Our solution (diagrammed below) is as follows:
(1) A applicant starts the process by clicking a button in the Synapse UI. This creates a "membership request" event for a predefined data access group.
(2) A background process monitors the data access group for new membership requests. When a new one appears it generates an approval token and emails it to the applicant. This approval token has the following fields:
- the user's Synapse ID,
- the IDs of the Access Requirement objects in Synapse which restrict the hosted data,
- a time stamp,
- a hashed message authentication code (HMAC) which digitally signs the token, ensuring that such tokens can be generated only by Synapse.

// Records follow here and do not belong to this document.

crystal; space group; method; unscreened Drude ħω_p [eV]
La2Sr2Ga; R-3m; ML-r²SCAN; 2.1
tetragonal Ni₆Ge₂C; P4/mmm; ML-r²SCAN; 3.4
hexagonal Ru₃ZnV₂; P6₃/mmc; ML-r²SCAN; 3.4
trigonal GaPd₂YGe; P3m1; ML-r²SCAN; 5.2
Lu5SbTe5; C2/m; ML-r2SCAN+rVV10; 3.5
monoclinic Pt₁₃La₄; C2/m; ML-r²SCAN; 2.7
tetragonal HfTe₈Pd₄Rh₂; P4/nmm; ML-r²SCAN; 2.9
tetragonal ZnPtPd₆; P4/mmm; ML-r²SCAN; 5.1
orthorhombic Pt₅LaP₂; Immm; ML-r²SCAN; 3.3
monoclinic Zr₆La₃SiN₇; Cc; ML-r²SCAN; 2.5
CuAg2; P4/nmm; ML-r²SCAN; 8.8
rhombohedral Bi₃Au₂; R-3m; ML-r²SCAN; 7.7
monoclinic PtIrPd₂; P2₁/m; ML-r²SCAN; 5.2
orthorhombic Zn₂PdSc; Cmcm; ML-r²SCAN; 4.6
tetragonal Ga₆CdZn₄TiLi₄Ba₄; P-4m2; ML-r²SCAN; 2.8
orthorhombic Mg₆LaSr; Amm2; ML-r²SCAN; 3.1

Additionally a record of the sent email is placed in a Synapse table, for future reference.
(3) The user receives the email and is instructed to include it with their NRGR application. If the user is the head of a lab, then each lab member wishing to access the data must perform step (1) and the applicant must include all the emailed tokens with the NRGR application.
(4) Upon approval of the applicant(s), the token email(s) are sent to a predefined email address. The email includes a digital signature, authenticating it as being from the NIH.
(5) Upon receipt of the email, the digital signature in validated, the tokens are extracted, and their HMACs validated. Since the tokens are time stamped, a time limit can be imposed, ensuring out-of-date requests are rejected. The tokens' contents are used to generate Access Approvals in Synapse, unlocking the data for those approved in NRGR. The applicants are added to the data access group. Email notification alerts the applicants to the completion of the process. The Synapse table record created in step (2) is updated, providing the Synapse Access and Compliance Team (ACT) a dashboard of approval progress. If a token is rejected (e.g. if the data is corrupt, the token is too old, or the signature is invalid), this is noted in the table. If the applicant's Synapse user ID can be discerned from the record, an email rejection notice is sent to them.
The NRGR approval process considers an entire lab to be approved once a lab P.I. has completed their process. Thus a new lab member may request access without involving NRGR. In this case we require the new user to perform step (1) and provide the token to the ACT, which is authorized to trigger step (5), bypassing the email from NIH.